Reputation: 537
I'm working on a project where I need to find Nearest Neighboors of am embedding vector. Recently, I'm tryng to use Google's new ANN tool SCANN github. I was able to create the searcher object and serialize it for an small dataset (~200K row with 512 values) with the following code
import numpy as np
import scann
data = np.random.random((200k,512))
data = data / np.linalg.norm(data, axis=1)[:, np.newaxis]
searcher = scann.scann_ops_pybind.builder(data, 10, "dot_product").tree(
num_leaves=2000, num_leaves_to_search=100, training_sample_size=250000).score_ah(
2, anisotropic_quantization_threshold=0.2).reorder(100).build()
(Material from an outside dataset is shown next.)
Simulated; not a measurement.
{"formula": "Cu2Ti3Sb(PO4)6", "space_group": "R3", "property": "refractive index and optical absorption", "method": {"name": "r²SCAN+U by independent particles, moved to HSE06's gap, without excitons, local fields, phonons or spin–orbit coupling", "program": "dft", "known_error": "We have no test on magnets, and in our tests on 54 other crystals with direct gaps over 1.2 eV, it missed the refractive index measured below the gap by 3% on average."}, "notes": ["HSE06 can hold up moments and open a false gap in a compound that is really a metal, as many with one d electron or a mixed valence are.", "The onsets share the error of HSE06's gap. In our tests on seven magnetic oxides of Ti or V, HSE06's gap was 0.9 to 2.2 eV wider than the measured one.", "Coordinates of k are in the reciprocal axes of the conventional cell.", "The remaining notes are on the crystal's structure and ground state.", "r²SCAN binds monovalent Cu in oxides too weakly against divalent Cu and the metal, by about 0.1 eV for each Cu atom in our test against measurement. So it makes Cu₂O unstable against CuO and Cu, though the real one is stable.", "r²SCAN+U can choose the wrong magnetic order, or give one to a crystal that really has none.", "A U can give moments to a compound with one d electron that really has none, as it does the metal SrVO₃, and VO₂, whose ions really pair."], "caution": "Some of these results are doubtful; see the notes after them.", "structure": {"cell": {"a": 8.612, "c": 21.101}, "sites": [["Cu", "3a", 0, 0, 0.0014], ["Cu", "3a", 0, 0, 0.494], ["Ti", "3a", 0, 0, 0.1356], ["Ti", "3a", 0, 0, 0.3506], ["Ti", "3a", 0, 0, 0.6357], ["Sb", "3a", 0, 0, 0.8526], ["P", "9b", 0.0001, 0.7085, 0.243], ["P", "9b", 0.0456, 0.373, 0.4099], ["O", "9b", -0.0058, 0.8082, 0.302], ["O", "9b", 0.0056, 0.8026, 0.1824], ["O", "9b", -0.0111, 0.1776, 0.6861], ["O", "9b", 0.022, 0.1846, 0.4118], ["O", "9b", 0.0287, 0.8421, 0.9142], ["O", "9b", 0.1495, 0.4627, 0.4722], ["O", "9b", 0.1655, 0.4679, 0.7409], ["O", "9b", 0.1596, 0.6754, 0.2438]], "relaxed_in": "r²SCAN+U (U = 1.4 eV on Ti)", "starting_structure": "a calculated one from the Materials Project"}, "values": {"refractive_index_at_long_wavelengths": 2.0, "electronic_permittivity": 3.98, "refractive_index_at_589_nm": 2.06, "refractive_index_at_589_nm_by_polarisation": {"across c": 1.86, "along c": 2.42}, "birefringence_at_long_wavelengths": 0.297, "birefringence_at_589_nm": 0.564, "abbe_number": null, "onset_of_direct_absorption_at_1_per_μm_eV": 1.34, "onset_above_band_gap_eV": 0.0, "onset_of_direct_absorption_at_10_per_μm_eV": 1.34, "direct_absorption_at_589_nm_per_μm": 24, "efficiency_of_an_ideal_solar_cell_0.5_μm_thick_by_direct_absorption_percent": 30.7}, "ground_state": {"method": "r²SCAN+U", "program": "dft", "energy_above_hull_meV_per_atom": 59, "magnetic_order": "ferromagnetic", "kind_of_order_is_decided_in_this_method": false}, "notes_on_the_results": {"notes": ["Every transition is moved up by 0.86 eV, which makes the least direct gap 1.34 eV, as in HSE06. That is also its band gap.", "The transition across r²SCAN+U's least direct gap, at the zone-boundary point k = (0, 0.5, 1), is weak: its Kane energy 2|p|²/m is 0.04 eV, as a mean over polarisations (0.00 across c and 0.11 along c). That is summed over the 2 transitions within about 0.03 eV of the lowest. No transition at that point up to 3.0 eV higher has a mean Kane energy of 1 eV. But absorption is strong just above that gap, so the transition across the least direct gap doesn't describe the edge.", "Up to 8 eV, the mean ε₂, smoothed by 0.1 eV, has 5 peaks, of which the lowest in energy and the most prominent are 2.3 at 2.1 eV, 1.1 at 2.5 eV, 2.8 at 5.2 eV and 2.0 at 7.0 eV.", "Light of 589 nm lies above the direct gap, so the index there is the real part of a complex one, which we haven't tested and which can change fast with the wavelength. The mean index doesn't rise from 656 nm to 486, where it is 2.10 and 1.38, so it has no Abbe number.", "Sunlight (AM1.5G) offers 34.9 mA/cm² above the band gap of 1.34 eV, of which a film 500 nm thick on a mirror, with no reflection at its front, absorbs 31.9. With only the radiative loss of a perfect absorber with that gap, a film's efficiency would be 30.7%. That is as uncertain as the absorption near the edge.", "The shift exceeds the gap that it corrects, so the strength of the absorption near the edge is uncertain. Where that absorption is strong, the index is uncertain too, even at long wavelengths. In a magnet one shift for all transitions is crude, and those within an ion's own shell, which colour many such crystals, are missing. If p, d or f levels of Sb form a band edge, spin–orbit coupling mixes them, which can brighten a weak or forbidden transition, though not one that parity forbids.", "The remaining notes are on the crystal's structure and ground state.", "The magnetic order is undecided, since the lowest states are too close to rank with confidence. The spins lie 8.6 Å or more apart and hardly couple, so they would be paramagnetic at all but the lowest temperatures."]}, "run_times": {"this_property": ["HSE06 single point with band energies (36 atoms, 16 k-points, bands at 2 k-points, spin-polarised): 2.0 min on 16 vCPUs (AMD EPYC).", "r²SCAN+U single point with independent-particle optics (36 atoms, 98 k-points, 248 bands, k·p interpolation between the k-points, spin-polarised): 2.1 min on 16 vCPUs (AMD EPYC).", "r²SCAN+U single point with independent-particle optics (36 atoms, 98 k-points, 1 k-point for the optics, 56 empty bands, spin-polarised): 87 s on 16 vCPUs (AMD EPYC).", "Together these used 90 vCPU-minutes."]}}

searcher.serialize('./scann')
But when I've tried with the real dataset (~48M rows with 512 values), I got:
In [11]: searcher.serialize('scann/')
---------------------------------------------------------------------------
MemoryError Traceback (most recent call last)
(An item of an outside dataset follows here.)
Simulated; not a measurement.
{"formula": "Ba4YNb3O12", "space_group": "Im-3m", "property": "relaxed structure and formation energy", "method": {"name": "r²SCAN", "program": "dft", "known_error": "On oxides and halides in our tests, it missed measured formation enthalpies by 0.07 eV per atom and volumes by 1% on average. Its competing phases and elements may have used any of our builds. Put on one zero, their energies agreed within 0.13 meV per atom in nine of ten, but about one magnetic run in fifty ended in another state."}, "notes": ["A learned potential took the relaxation's first steps, and DFT finished it. No distortion of lower symmetry was looked for, except any that an order of spins or orbitals brings, so the crystal may be unstable against one.", "The hull is built from a list of measured and predicted phases of these elements, in the same method. Most of those were relaxed by a learned potential and then loosely by DFT, which in a few left the potential's cell as it was.", "In our tests the cohesive energies of 22 transition metals missed by 0.4 eV per atom on average, and a compound carries its elements' errors in proportion.", "The states at the Fermi level are averaged over about 0.1 eV.", "A label such as O1 counts that element's sites, in the structure's order.", "The formation energy is relative to bcc Ba, hcp Y (ferromagnetic in r²SCAN, unlike the real metal; the moments lower that metal by about 40 meV per Y atom), bcc Nb and O₂ molecules.", "Our list of phases has no other structure of this formula, so none was compared.", "Without a U, r²SCAN can turn an insulating oxide or halide with moments into a metal.", "r²SCAN can give a metal moments that are too large, or that the real one lacks, and can choose the wrong order."], "caution": "Some of these results are doubtful; see the notes after them.", "structure": {"cell": {"a": 8.339}, "sites": [["Ba", "8c", 0.25, 0.25, 0.25], ["Y", "2a", 0, 0, 0], ["Nb", "6b", 0, 0.5, 0.5], ["O", "12d", 0.25, 0, 0.5], ["O", "12e", 0.2639, 0, 0]], "relaxed_in": "r²SCAN", "before_relaxation": {"source": "a calculated one from the Alexandria database", "space_group": "Im-3m", "cell": {"a": 8.437}, "sites": [["Ba", "8c", 0.25, 0.25, 0.25], ["Y", "2a", 0, 0, 0], ["Nb", "6b", 0, 0.5, 0.5], ["O", "12d", 0.25, 0, 0.5], ["O", "12e", 0.2632, 0, 0]]}}, "values": {"formation_energy_eV_per_atom": -3.226, "energy_above_hull_meV_per_atom": 29, "cohesive_energy_eV_per_atom": 6.51, "band_gap_eV": 0.0, "states_at_fermi_level_per_eV_per_atom": 0.29, "unenhanced_sommerfeld_coefficient_mJ_per_K2_per_mol_of_atoms": 0.69, "density_g_per_cm3": 6.35, "volume_Å3_per_atom": 14.5, "magnetic_order": "ferromagnetic", "kind_of_order_is_decided_in_this_method": false, "net_moment_μB_per_formula_unit": 1.72, "dimensions_of_bonding": 3, "is_polar": false, "nearest_neighbours_Å": {"Nb–O": 1.97, "Y–O": 2.2, "Ba–O": 2.95}, "neighbours": {"Ba": "12 O at 2.95 Å [BaO₁₂ cuboctahedron]", "Y": "6 O at 2.20 Å [YO₆ octahedron]", "Nb": "6 O (2 at 1.97 and 4 at 2.08 Å) [NbO₆ octahedron]", "O1": "2 Nb at 2.08 Å (180° apart) and 4 Ba at 2.95 Å", "O2": "1 Nb at 1.97 Å, 1 Y at 2.20 Å and 4 Ba at 2.95 Å"}, "shortest_distances_of_other_pairs_Å": {"Ba–Y": 3.61, "Ba–Nb": 3.61}, "lowest_mixture_of_other_formulas": [{"formula": "BaNbO3", "space_group": "Pm-3m", "share_of_atoms": 0.5, "formation_energy_eV_per_atom": -3.116, "structure_is_from": "the Materials Project"}, {"formula": "Ba2YNbO6", "space_group": "Fm-3m", "share_of_atoms": 0.5, "formation_energy_eV_per_atom": -3.395, "structure_is_from": "the Materials Project"}], "energy_above_that_mixture_meV_per_atom": 29}, "notes_on_the_results": {"notes": ["Through its 12 O, Ba shares faces with 6 Ba, 2 Y and 6 Nb, and corners with 12 Ba. Through its 6 O, Y shares faces with 8 Ba, and corners with 6 Nb. Through its 6 O, Nb shares faces with 8 Ba, and corners with 2 Y and 4 Nb (Nb–O–Nb 180°).", "The magnetic order is undecided, since the lowest states are too close to rank with confidence.", "Its Fermi level lies about 0.8 eV above a gap of about 2.8 eV, with 2 electrons between them for every 20 atoms."]}, "run_times": {"relaxation_and_ground_state": ["The learned potential PET-MAD, first guess at the structure, which DFT may not use (20 atoms): 11 s on 4 vCPUs (AMD EPYC).", "r²SCAN single point, 12 runs: from 7 s (20 atoms, 4×4×4 k-mesh, light settings) to 40 s (40 atoms, 32 k-points, spin-polarised, light settings) on 4 vCPUs (AMD EPYC), summing to 3.7 min.", "r²SCAN single point, 5 runs (spin-polarised): from 10 s (20 atoms, 4×4×4 k-mesh, light settings) to 34 s (40 atoms, 32 k-points, light settings) on 16 vCPUs (AMD EPYC), summing to 83 s.", "r²SCAN relaxation, 4 runs (5×5×5 k-mesh, 4 steps): from 7 s (20 atoms) to 34 s (40 atoms, spin-polarised) on 16 vCPUs (AMD EPYC), summing to 88 s.", "r²SCAN single point with band energies, 2 runs (20 atoms, 7×7×7 k-mesh, spin-polarised): 13 s (bands at 11 k-points) and 21 s (bands at 47 k-points) on 16 vCPUs (AMD EPYC).", "Together these used 70 vCPU-minutes."]}}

<ipython-input-11-71a5ef71c81f> in <module>
----> 1 searcher.serialize('scann/')
~/.local/lib/python3.6/site-packages/scann/scann_ops/py/scann_ops_pybind.py in serialize(self, artifacts_dir)
70
71 def serialize(self, artifacts_dir):
---> 72 self.searcher.serialize(artifacts_dir)
73
74
MemoryError: std::bad_alloc
The size of the .npy
file for the dataset is ~90GB and I have at least 500GB of free RAM left on my computer and 1TB of free disk:
I'm running Ubuntu 18.04.5 LTS and Python 3.6.9. The Scann module was instaled with Pip.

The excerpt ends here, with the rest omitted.